Saudis and UAE begin quiet talks with Tehran in epic Gulf somersault
The UAE and Saudi Arabia have quietly embarked on talks with Tehran, after waiting in vain for two months for US forces to punish Iran for attacking their oil facilities. DEBKAfile’s sources report that Gulf states, led by the United Arab Emirates and Saudi Arabia, have concluded that the Trump administration’s goals are not consistent with their own. An official in Abu Dhabi commented this week: “If this [negotiations with Iran] is what Washington is after, we have no interest in participating in his maritime security coalition plan for the Gulf, since its deterrent power will be extremely limited.”
The US-led coalition force has indeed been slow to take off because it is either spurned or ignored by most of the governments invited to join.

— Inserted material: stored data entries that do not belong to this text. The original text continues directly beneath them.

First-principles data

A neutral O vacancy (V_O) (next to 2 Ti) in Ba3Ti2PbO9 (P-3m1) (supercell size: 30 atoms) was studied in hybrid DFT (HSE06), where its computed largest gap near E_F equals 3.208 eV and its computed E_LUMO − E_HOMO equals 3.208 eV.

BaSiF6 (11-20) (R-3m) (3.6 Å thick) was studied in HSEsol+SOC, where its computed E_gap equals 8.5 eV.

Within DFT (r2SCAN), a neutral As vacancy (V_As) (site 3 of 3) in Y6PAs5 (C2/m) (supercell size: 36 atoms) is found to have a DOS near E_F (about ±0.4 eV) of 0.175 states/eV per atom.

Within DFT-PBEsol, CoNiSn4 (R-3m) is found to have a DOS near E_F (about ±0.2 eV) of 0.402 states/eV per atom, a VRH shear modulus G of 44.81 GPa, a Hill Young's modulus E_H of 117.2 GPa, a stiffness matrix element C11 of 158.2 GPa, a stiffness matrix element C12 of 71.70 GPa and a stiffness matrix element C13 of 75.06 GPa.

A neutral Ti vacancy (V_Ti) (5-fold site) in Ti4N3 (I4/mmm) (supercell of 35 atoms, under titanium-rich conditions) was studied in hybrid DFT (HSE06) (remark: doubtful: it includes the strain energy of another functional's geometry), where its E_form equals 4.2 eV.

Sr2Ti2AsSbOF2 (100) (I4mm) (8.1 Å thick) was studied in HISS+SOC, where its computed direct band gap equals 0.199 eV.

An Al-on-Ga substitution (Al_Ga) (site 2 of 5) in Rh3Ga5 (P-1) (1-in-20 replacement) was studied in hybrid DFT (HSE06), where its DOS near E_F (about ±0.4 eV) equals 0.198 states/eV per atom.

Within DFT (r2SCAN), a neutral S vacancy (site 2 of 7) in a sheet of Hf4S7Se (36-atom cell, from the pure elements) (remark: doubtful: it includes the strain energy of another functional's geometry) is found to have an E_form of 4.0 eV.

A W-on-Zr substitution (W_Zr) in ZrZn3 (Pm-3m) (1-in-8 replacement) was studied in DFT (r2SCAN), where its DOS near E_F (about ±0.4 eV) equals 0.542 states/eV per atom.

Within hybrid DFT (HSE06), MnFe2Ni2 (0001) (R-3m) (8.0 Å thick) (remark: doubtful) is found to have a work function of 4.1 eV.

IrIn2 (I4/mcm) was studied in HSEsol, where its DOS near E_F (about ±0.2 eV) equals 0.379 states/eV per atom.

Neutral Li in an interstitial position (Li_i) in In6AlP6As (R3m) (supercell size: 42 atoms) was studied in hybrid DFT (HSE06), where its computed largest gap near E_F equals 1.093 eV and its computed E_LUMO − E_HOMO equals 0.000 eV.

Within DFT-PBEsol, a Pb-on-Si substitution (Pb_Si) in Zr2Si (I4/mcm) (1-in-8 replacement) is found to have a DOS near E_F (about ±0.4 eV) of 0.614 states/eV per atom.

IrNi2Ge2Si (P4mm) was studied in DFT-PBEsol, where its DOS near E_F (about ±0.4 eV) equals 0.550 states/eV per atom, its VRH shear modulus G equals 52.72 GPa, its Hill Young's modulus E_H equals 143.7 GPa, its stiffness matrix element C11 equals 217.9 GPa, its stiffness matrix element C12 equals 145.3 GPa and its stiffness matrix element C13 equals 141.8 GPa.

A sheet of WMoS4 (Cmm2) (1 layer) was studied in BEEF-vdW, where its computed direct band gap equals 1.732 eV. Experimentally, bulk WMoS4 (alloy, P63/mmc) has a smallest direct gap of 1.85 eV (photoluminescence).

Within DFT (r2SCAN), Pt substituting for W in WAs2 (C2/m) (16.7% Pt) is found to have a length of lattice vector a of 9.081 Å, a unit cell dimension b of 3.447 Å, a unit cell dimension c of 7.689 Å, a doped-site bond distance d_avg, averaged over the 11 nearest neighbours of 2.909 Å and a relative change in mean atomic volume of 2.212 %.

Within r2SCAN+D3(BJ), a P-on-S substitution (P_S) in WMoSSe3 (Pmm2) (1-in-8 replacement) is found to have a computed largest gap near E_F of 0.814 eV and a computed E_LUMO − E_HOMO of 0.000 eV.

Within DFT (LDA), the (010) surface of MgCd4SeTe4 (Cm) (4.5 Å film) is found to have a VBM depth below vacuum of 5.8 eV.

Pt2PdSe6 (P-31m) was studied in r2SCAN+rVV10, where its computed E_gap equals 0.0 eV.

Within DFT (r2SCAN), an In-on-Nb substitution (In_Nb) in fergusonite YNbO4 (1-in-4 replacement) is found to have a substitutional energy of 8.9 eV.

Zr2CoGa (P21/m) was studied in r2SCAN+rVV10 (remark: doubtful: it includes the strain energy of another functional's geometry), where its formation enthalpy equals -0.4 eV atom⁻¹.

ZrTiI4 (Cm) was studied in OFR2 (remark: doubtful: it includes the strain energy of another functional's geometry), where its formation enthalpy equals -1.1 eV atom⁻¹.

Within DFT (r2SCAN), a Hg-on-Zn substitution (Hg_Zn) in Pd8Zn2P (P4/mmm) (1-in-8 replacement) is found to have a DOS near E_F (about ±0.4 eV) of 0.620 states/eV per atom.

Within vdW-DF-C09, a neutral Hf vacancy (V_Hf) (next to 2 Al and 8 Ge) in Hf4AlGe7 (C2) (48-atom supercell, referenced to the pure elements) (remark: doubtful: it includes the strain energy of another functional's geometry) is found to have an E_form of 2.7 eV.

The UAE crown prince Sheikh Muhammed bin Ziyad (MbZ) was the first to break away for an independent initiative. DEBKAfile’s intelligence sources report that a UAE delegation arrived in Tehran on July 30 to meet Iranian leaders first time in six years of animosity. They discussed the security of navigation in the Gulf, the Strait of Hormuz and the gateway to the Red Sea through the Straits of Abu Mandeb. According to our sources, Abu Dhabi marked the rapprochement by withdrawing its military forces from Yemen and handing over the islands in the mouth of Mandeb and a section of the Saudi western shore to a Yemeni militia, some of whose members were once associated with the pro-Iranian Houthi insurgents.
These developments encouraged Tehran, our exclusive sources report, to turn secretly to Saudi Crown Prince Muhammed Bin Salman and propose positive talks like those underway with the UAE. There are first signs that MbS is seriously considering the offer.

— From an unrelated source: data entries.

DFT results

Ni2AgCu (Fm-3m) | EAM (force field) (remark: without LO-TO splitting) | maximum zone-center phonon frequency (no LO-TO splitting): 221 cm-1
wurtzite zinc oxide, -1% [1-100] uniaxial strain | Tersoff (force field) (remark: without LO-TO splitting) | maximum zone-center phonon frequency (no LO-TO splitting): 681 cm-1 [experiment: unstrained ZnO (P63mc): highest zone-centre phonon 551.7 cm⁻¹ (single crystal, 10 K, inelastic neutron scattering)]
WNbVSi6 (P2) | SevenNet-l3i5 (machine-learned potential) (remark: without LO-TO splitting) | maximum zone-center phonon frequency (no LO-TO splitting): 381 cm-1
Se (P3121), +2.4% biaxial strain in the (0001) plane, other dimensions held | revPBE+D3(BJ) (remark: without LO-TO splitting) | maximum zone-center phonon frequency (no LO-TO splitting): 205 cm-1 [experiment: unstrained Se (trigonal, P3121): highest zone-centre phonon 29.5 meV (A1 mode, Raman)]
TiGeO4 (F-43m), at 3 GPa | BLYP (remark: without LO-TO splitting) | maximum zone-center phonon frequency (no LO-TO splitting): 1021 cm-1
CuPt-type In0.5Ga0.5As, (0001) biaxial strain, ε = +3% | PET-OMat-S (machine-learned potential) (remark: without LO-TO splitting) | maximum zone-center phonon frequency (no LO-TO splitting): 227 cm-1
cubic boron nitride | DFT (LDA) (remark: without LO-TO splitting) | maximum zone-center phonon frequency (no LO-TO splitting): 1068 cm-1 [experiment: highest zone-centre phonon 1056 cm⁻¹ (zinc blende (cubic), Raman scattering)]
Zn4GeSiO8 (P3m1) | SevenNet-l3i5 (machine-learned potential) (remark: without LO-TO splitting) | maximum zone-center phonon frequency (no LO-TO splitting): 867 cm-1
niobium nitride (I41md) | DFT-PBEsol (remark: without LO-TO splitting) | maximum zone-center phonon frequency (no LO-TO splitting): 587 cm-1
MgZn2O3 (P3m1), -3% biaxial strain in the (0001) plane, other dimensions held | DFT-PBEsol (remark: without LO-TO splitting) | maximum zone-center phonon frequency (no LO-TO splitting): 674 cm-1
PtMn3 (Pm-3m) | PET-OMat-S (machine-learned potential) (remark: not the ground state; without LO-TO splitting) | maximum zone-center phonon frequency (no LO-TO splitting): 229 cm-1
AuAg4In3 (P-6m2) | PET-OMat-S (machine-learned potential) (remark: without LO-TO splitting) | maximum zone-center phonon frequency (no LO-TO splitting): 153 cm-1
cobalt(II) selenide (P63/mmc), at p = 3 GPa | DFT-PBE (remark: without LO-TO splitting) | maximum zone-center phonon frequency (no LO-TO splitting): 235 cm-1
GaAlP2 (P3m1) | MS2 (remark: without LO-TO splitting) | maximum zone-center phonon frequency (no LO-TO splitting): 450 cm-1
ordered Ca2AlTa0.5Nb0.5O6 (I4/mmm) | r²SCAN+rVV10 (remark: without LO-TO splitting) | maximum zone-center phonon frequency (no LO-TO splitting): 1043 cm-1
CoCu2 (Fm-3m) | DFT-PBE (remark: without LO-TO splitting) | maximum zone-center phonon frequency (no LO-TO splitting): 240 cm-1
BaSrAsI (R3m) | DFT-PBEsol (remark: without LO-TO splitting) | maximum zone-center phonon frequency (no LO-TO splitting): 146 cm-1
silica (Imma), (100) biaxial strain, ε = +1.6% | DFT-r2SCAN (remark: without LO-TO splitting) | maximum zone-center phonon frequency (no LO-TO splitting): 1221 cm-1 [experiment: unstrained SiO2 (P42/mnm): highest zone-centre phonon 966.2 cm⁻¹ (Raman)]
ScCu2GaO4 (P-3m1), at the lattice parameters of ScCu2InO4 | DFT-PBE (remark: without LO-TO splitting) | maximum zone-center phonon frequency (no LO-TO splitting): 643 cm-1
ordered Cd0.5Hg0.5V2O4 (F-43m) | SevenNet-l3i5 (machine-learned potential) (remark: not the ground state; without LO-TO splitting) | maximum zone-center phonon frequency (no LO-TO splitting): 634 cm-1
sodium indate (R-3m), (0001) biaxial strain, ε = +1.6% | DFT-PBE (remark: without LO-TO splitting) | maximum zone-center phonon frequency (no LO-TO splitting): 446 cm-1
zincblende boron phosphide (F-43m), -3% [110] uniaxial strain | CHGNet 0.3.0 (machine-learned potential) (remark: without LO-TO splitting) | maximum zone-center phonon frequency (no LO-TO splitting): 598 cm-1 [experiment: unstrained BP (zinc blende, F-43m): highest zone-centre phonon 794 cm⁻¹ (300 K, Raman scattering)]
PtAgPb (Imma) | EAM (force field) (remark: doubtful: it relaxed to a cell whose proportions differ from the given one's by over 8%; without LO-TO splitting) | maximum zone-center phonon frequency (no LO-TO splitting): 178 cm-1
B2AsSb (P3m1) | PET-MAD-S 1.6 (machine-learned potential) (remark: without LO-TO splitting) | maximum zone-center phonon frequency (no LO-TO splitting): 692 cm-1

This flip flop by Washington’s two senior allies in the Gulf reduces the Trump Administration’s levers against Tehran to sanctions. Iran has meanwhile managed to break out of the international isolation imposed by the US.
This turn of events bears heavily on Israel’s drive against Iran and the personal standing of Prime Minister Binyamin Netanyahu at a time that he is leading his Likud party in a campaign for re-election in September.
The Netanyahu-Trump strategic partnership and its ties with the Gulf Arab lineup against Tehran are critical elements for showcasing in his campaign. The turnabout in the Gulf, when it sees the light of day, may put the prime minister on the spot. He will have to explain why Israel has come out as the only nation in the region willing to engage Iran militarily and how come he has lost the active backing of Washington, Riyadh or Abu Dhabi. His most likely option will be to talk up the economic and tech aspects of the ties he has developed with Gulf nations as the strongest element of the alliance.